Apache Commons Lang CharSet and CharSetUtils
The Apache Commons Lang CharSet class represents a set of characters. The CharSetUtils class has some utility methods for working with a CharSet. In this post, we shall learn about the CharSet and the CharSetUtils class in the Apache Commons Lang.
Common CharSets
It exposes some commonly used CharSet instances as public static fields.
- EMPTY - an empty CharSet with no characters
- ASCII_ALPHA - a CharSet which represents ASCII alphabetic characters (a-z and A-Z)

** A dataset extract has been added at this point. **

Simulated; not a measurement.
{"formula": "Mg4Ga2Sn3", "space_group": "P-1", "property": "optical response and colour of a metal", "method": {"name": "r²SCAN", "program": "dft", "known_error": "In our tests on 21 metals, its reflectance near 633 nm missed the measured one by 4 percentage points in the median, but by 19 to 28 in copper, TiN and AuAl₂, and in an earlier test by 38 in VN."}, "notes": ["The spectrum is that of independent particles, without local fields or spin–orbit coupling. The free electrons' damping isn't calculated, but taken as 0.1 eV. The transitions between bands are smeared by 0.1 eV, and their lifetimes, which would smooth peaks and dips, are left out.", "A reflectance is a flat surface's at normal incidence, and the colour is that of its mirror reflection in daylight. They and ε are means over polarisations. The film is free-standing and has that mean ε, and the sunlight is AM1.5G. The sphere is far smaller than the wavelength, and a value for a range is a mean over photon energy.", "The lowest plasmon is taken as the first energy at which ε₁ rises through zero with an ε₂ under 2, or under 5 if that zero is sharp. The strongest peak of energy loss can lie far higher. Over 8 eV ε₁ often grazes zero, so the plasmon can be many eV wide, and another zero could have counted. Its energy hasn't been tested against measurement.", "The remaining notes are on the crystal's structure and ground state.", "The crystal's structure is within 0.1 Å of space group C2/m.", "r²SCAN puts grey tin, the reference for Sn, about 0.1 eV per atom too far below white tin, the metal (against the real difference in Mehl et al., arXiv:2010.07168). So a metal's formation energy can be about 0.1 eV too high for each Sn atom, as our fit to measured intermetallics also finds, with a wide scatter. That changes its energy above the hull only where elemental Sn is a competing phase."], "caution": "The crystal's structure or ground state is in some doubt; see the notes after the results.", "structure": {"cell": {"a": 5.274, "b": 5.288, "c": 9.804, "alpha": 89.6, "beta": 89.75, "gamma": 48.25}, "sites": [["Mg", "2i", 0.0806, 0.0827, 0.6834], ["Mg", "2i", 0.3056, 0.3055, 0.1045], ["Ga", "2i", 0.3919, 0.3921, 0.8055], ["Sn", "1a", 0, 0, 0], ["Sn", "2i", 0.2068, 0.2083, 0.3966]], "relaxed_in": "r²SCAN", "starting_structure": "a calculated one from the Alexandria database"}, "values": {"unscreened_plasma_energy_of_free_electrons_eV": 7.19, "least_unscreened_plasma_energy_over_polarisations_eV": 5.95, "polarisation_of_plasmon_and_onset": "in the direction in which the crystal conducts best", "lowest_plasmon_eV": 13.01, "interband_onset_eV": null, "reflectance_percent": {"450 nm": 72, "550 nm": 70, "633 nm": 69, "650 nm": 69}, "permittivity_at_633_nm": {"ε1": -16, "ε2": 15}, "interband_ε2": {"0.5 eV": 121, "0.75 eV": 48, "1 eV": 34, "1.25 eV": 28, "1.5 eV": 21, "2 eV": 15, "3 eV": 11, "5 eV": 3.2}, "plasmonic_quality_−ε1/ε2_at_633_nm": 1.0, "colour_CIELAB": {"L*": 87, "a*": 0, "b*": -1, "C*": 1}, "sunlight_absorbed_by_an_opaque_piece_percent": 22, "daylight_through_a_10_nm_film_percent": 22, "width_of_hyperbolic_range_eV": 0.0, "absorption_of_a_small_sphere_in_water_um2_per_um3": {"400 to 700 nm": 11, "700 to 1350 nm": 3.6}, "mean_interband_ε2_from_800_to_2500_nm": 42}, "ground_state": {"method": "r²SCAN", "program": "dft", "energy_above_hull_meV_per_atom": 116, "magnetic_order": "none"}, "notes_on_the_results": {"notes": ["The free electrons' plasma energy is 7.19 eV (7.8 at 61° from a, 7.6 at 29° from c and 6.0 at 34° from a). The plasmon is given for light polarised in the direction in which the crystal conducts best. With the transitions between bands, the lowest plasmon lies at 13.01 eV, where that polarisation's ε₁ rises through zero and ε₂, with the free electrons' part, is 0.11.", "Up to 8 eV, the mean ε₂ of the transitions between bands has a local peak of 19 at 2.4 eV. For light polarised in the direction in which the crystal conducts best, the ε₂ of the transitions between bands is already over 1 at 0.3 eV, the lowest energy that is looked at, so no onset is given. A clear window, in which it stays under 1 just above the plasmon, is looked for only where the plasmon lies under 5 eV.", "At 633 nm, by axis, ε is −27 + 16i at 27° from c, −26 + 16i at 64° from b and 5.6 + 13i at 36° from a. Depending on the polarisation, the reflectance runs from 42 to 83%, a contrast of 41 points.", "Between 0.5 and 5 eV, a small sphere of it in water absorbs with its most prominent peak at 1.74 eV, where its cross-section for each volume is 8.1 μm² per μm³ and ε is −2.0 + 9.6i for the polarisation that absorbs most. By 5 eV that cross-section has risen further, to 75. The sphere's plasmon needs ε₁ near −3.5 and a small ε₂.", "From 1.80 eV to 2.42 eV, ε₁ is negative for one polarisation and positive for another. But to count as hyperbolic it has to be larger in size than ε₂ in both, and no such range is 0.05 eV wide. Within that stretch it comes nearest at 2.00 eV, where ε is −25 + 16i at 28° from c and 6.4 + 15i at 36° from a.", "The remaining notes are on the crystal's structure and ground state.", "The crystal's relaxation moved far from the starting structure."]}, "run_times": {"this_property": ["r²SCAN single point with independent-particle optics (9 atoms, 320 k-points, 160-point k-mesh for the optics, 114 bands, k·p interpolation between the k-points): 77 s on 16 vCPUs (Intel Xeon)."]}}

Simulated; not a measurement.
{"formula": "CaAl2O4", "space_group": "P2_1/c", "property": "point defect", "of": {"defect": "Al on Ca's site", "site": ["Ca", "4e", 0.0008, 0.2141, 0.128]}, "method": {"name": "DD-RSH-CAM supercell at one k-point, with the atoms held where r²SCAN left them after a search in PBEsol, and corrected for its size", "program": "VASP 6.6.1, with our DFT code for the band gap and the permittivities, and pydefect 0.10.1 for the correction", "known_error": "This sort of defect wasn't checked systematically, but donors' levels deeper than 0.1 eV were 0.4 eV from measured ones on average, and anion vacancies' 0.2 eV."}, "notes": ["In our tests on nine oxides of Zn, Cd or main-group metals, DD-RSH-CAM's gap was always wider than the measured one, by 0.7 eV on average. So this gap may be too wide, and levels may lie nearer one edge or both than is given.", "The remaining notes are on the crystal's structure and ground state.", "The measured crystal that matches it was made under high pressure, and may be only metastable at normal pressure.", "A real form can lie above another if it is made at high pressure or temperature. DFT can also misrank two forms, as r²SCAN puts rutile above anatase, and hcp Co above bcc.", "The gap in r²SCAN is typically 20 to 30% too narrow, by our tests."], "caution": "Some of these results are doubtful; see the notes after them.", "structure": {"cell": {"a": 7.937, "b": 8.604, "c": 10.274, "beta": 94.99}, "sites": [["Ca", "4e", 0.0008, 0.2141, 0.128], ["Ca", "4e", 0.4653, 0.2413, 0.1461], ["Al", "4e", 0.1787, 0.5559, 0.1388], ["Al", "4e", 0.2255, 0.0591, 0.3682], ["Al", "4e", 0.2934, 0.6081, 0.6162], ["Al", "4e", 0.304, 0.0976, 0.8901], ["O", "4e", 0.0212, 0.5156, 0.8301], ["O", "4e", 0.151, 0.7424, 0.0726], ["O", "4e", 0.2147, 0.0654, 0.0393], ["O", "4e", 0.23, 0.2442, 0.2921], ["O", "4e", 0.2712, 0.0777, 0.5376], ["O", "4e", 0.2844, 0.5752, 0.2974], ["O", "4e", 0.3495, 0.5665, 0.7824], ["O", "4e", 0.4886, 0.6578, 0.5612]], "relaxed_in": "r²SCAN", "starting_structure": "a measured one from the Crystallography Open Database"}, "values": {"host_band_gap_eV": 8.53, "stable_charges": [1, -1], "further_charges_may_be_stable": true, "transition_levels": [{"charges": "+1/-1", "above_valence_band_eV": 6.93, "below_conduction_band_eV": 1.61}]}, "ground_state": {"method": "r²SCAN", "program": "our DFT code", "energy_above_hull_meV_per_atom": 10, "magnetic_order": "none"}, "notes_on_the_results": {"notes": ["Charges from +1 to −1 were calculated, in a supercell of 112 atoms whose images lie 11.7 Å apart. There, at one mean-value k-point, away from Γ, VASP relaxed ten defect structures with PBEsol, and then, with r²SCAN, the best at each charge that the defect held. A relaxation stops, often at its first step in the second functional, once it is predicted to gain under 4 meV more in the first or 8 meV in the second, and that gain is counted. One that runs out of steps may have up to 50 meV left. The size correction (after Kumagai and Oba) uses a static permittivity of 7.9 to 11.0 by axis. Of two sites it is on the one that is lowest at a charge of +1, by 0.06 eV in PBEsol. Its other charges were started only there, and on another site its levels may differ.", "VASP then ran DD-RSH-CAM on three of the defect's structures and on the perfect cell, with the atoms held. Those are the states that were stable in r²SCAN or might become so, and the hybrid hasn't tested any other charge. The valence-band top is the perfect cell's highest level, moved by r²SCAN's step from its k-point to the true top, and the gap of 8.5 eV is DD-RSH-CAM's by our DFT code. DD-RSH-CAM's share of exact exchange falls from 100% at short range to 36% at long range, which is the inverse of the crystal's electronic permittivity, and is half way between at 0.3 Å.", "As the Fermi level rises through the gap, the defect's charge goes from +1 to −1. (+1/−1) lies 6.93 eV above the valence-band top and 1.61 eV below the conduction-band bottom. It takes more than one electron at once, but there the charge 0 lies 0.09 eV higher, so near that a negative U isn't shown.", "Counting from the valence-band top, the study from r²SCAN's energies, in HSE06's gap of 6.3 eV, has (+1/0) at 5.39 eV; (0/−1) at 5.52 eV. That puts (+1/0) 0.87 eV and (0/−1) 0.74 eV below HSE06's conduction-band bottom.", "At a charge of +1, it has 5 O at 1.90 to 1.99 Å, where Ca had 5 O at 2.33 to 2.73 Å (of which 1 O is now 3.84 Å away), and lies 0.9 Å off the site. At a charge of −1, it has 2 O at 1.94 to 2.03 Å, where Ca had 5 O at 2.33 to 2.73 Å (of which 3 O are now 2.71 to 3.20 Å away), and lies 0.4 Å off the site.", "Places off the site weren't searched at a charge of +1, and so small an ion may lie lower at one. Only the nearest neighbours are listed, so longer bonds may be left out.", "The remaining notes are on the crystal's structure and ground state.", "The crystal lies 10 meV per atom above another structure of this formula, one from the Materials Project in space group P2_1/m."]}, "run_times": {"this_property": ["Our DFT code, r²SCAN DFPT permittivity and Born charges with their ground state (56 atoms, 18 k-points, further k-points of its own for the field's response): 51 s on 16 vCPUs (AMD EPYC).", "Our DFT code, RPA@r²SCAN dielectric matrix at one q-point with its ground state (56 atoms, 1 k-point, 2,916 empty bands, 100 eV screening cutoff): 2.2 min on 16 vCPUs (AMD EPYC).", "Our DFT code, DD-RSH-CAM single point (56 atoms, 8 k-points): 3.6 min on 16 vCPUs (AMD EPYC).", "Our DFT code, DD-RSH-CAM's screened stand-in single point with band energies (56 atoms, 8 k-points, bands at 2 k-points): 4.9 min on 16 vCPUs (AMD EPYC).", "Our DFT code, r²SCAN single point (56 atoms, 18 k-points): 10 s on 16 vCPUs (AMD EPYC).", "Our DFT code, HSE06 single point with band energies (56 atoms, 8 k-points, bands at 2 k-points): 3.9 min on 16 vCPUs (AMD EPYC).", "Our DFT code, r²SCAN single point with band energies (56 atoms, 36 k-points, bands at 4 k-points): 15 s on 16 vCPUs (AMD EPYC).", "Our DFT code, r²SCAN DFPT Γ-point phonons, permittivity and Born charges with their ground state (56 atoms, 18 k-points, further k-points of its own for the field's response): 2.3 min on 16 vCPUs (AMD EPYC).", "pydefect, finite-size charge corrections, 11 runs: 2 to 3 s each on 4 vCPUs (AMD EPYC), summing to 28 s.", "Its runs, timed or not, include those on the perfect crystal, and the semilocal search for the defect's structures."]}}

- ASCII_ALPHA_LOWER - a CharSet which represents ASCII lower-cased alphabetic characters (a-z)
- ASCII_ALPHA_UPPER - a CharSet which represents ASCII upper-cased alphabetic characters (A-Z)
- ASCII_NUMERIC - a CharSet which represents numeric characters (0-9)
System.out.println(CharSet.EMPTY); //[]
System.out.println(CharSet.ASCII_ALPHA); //[a-z, A-Z]
System.out.println(CharSet.ASCII_ALPHA_LOWER); //[a-z]
System.out.println(CharSet.ASCII_ALPHA_UPPER); //[A-Z]
System.out.println(CharSet.ASCII_NUMERIC); //[0-9]
CharSet - contains method
Once we have a CharSet instance, we can check if a particular character is part of the CharSet by using the contains method.
Let us get the CharSet for the ASCII alphabets and check if it has lower and upper case ‘b’ in it. Both the below calls print true.
CharSet asciiAlpha = CharSet.ASCII_ALPHA;
System.out.println(asciiAlpha.contains('b')); //true
System.out.println(asciiAlpha.contains('B')); //true
If we check if it has the character ‘2’, then it prints false, as the ASCII alphabetic characters do not have numbers in them.
System.out.println(asciiAlpha.contains('2')); //false
Another example using ASCII lower case alphabets is shown below.
System.out.println(asciiLower.contains('a')); //true
System.out.println(asciiLower.contains('A')); //false
System.out.println(asciiLower.contains('6')); //false
System.out.println(asciiLower.contains('@')); //false
CharSet instance - construction
To construct a CharSet instance with custom characters (other than the ones available as public static fields), we can use the getInstance static factory method. We pass a varargs of strings each representing the set of characters (example: a-z, A-Z, 0-9).
Basic examples of using CharSet
If we pass an empty string, it builds and returns a CharSet with no characters in it.
CharSet emptyCharSet = CharSet.getInstance("");
System.out.println(emptyCharSet); //[]
To build a CharSet with just one character, we can pass the character as a string. The CharSet will then have only that character and nothing else.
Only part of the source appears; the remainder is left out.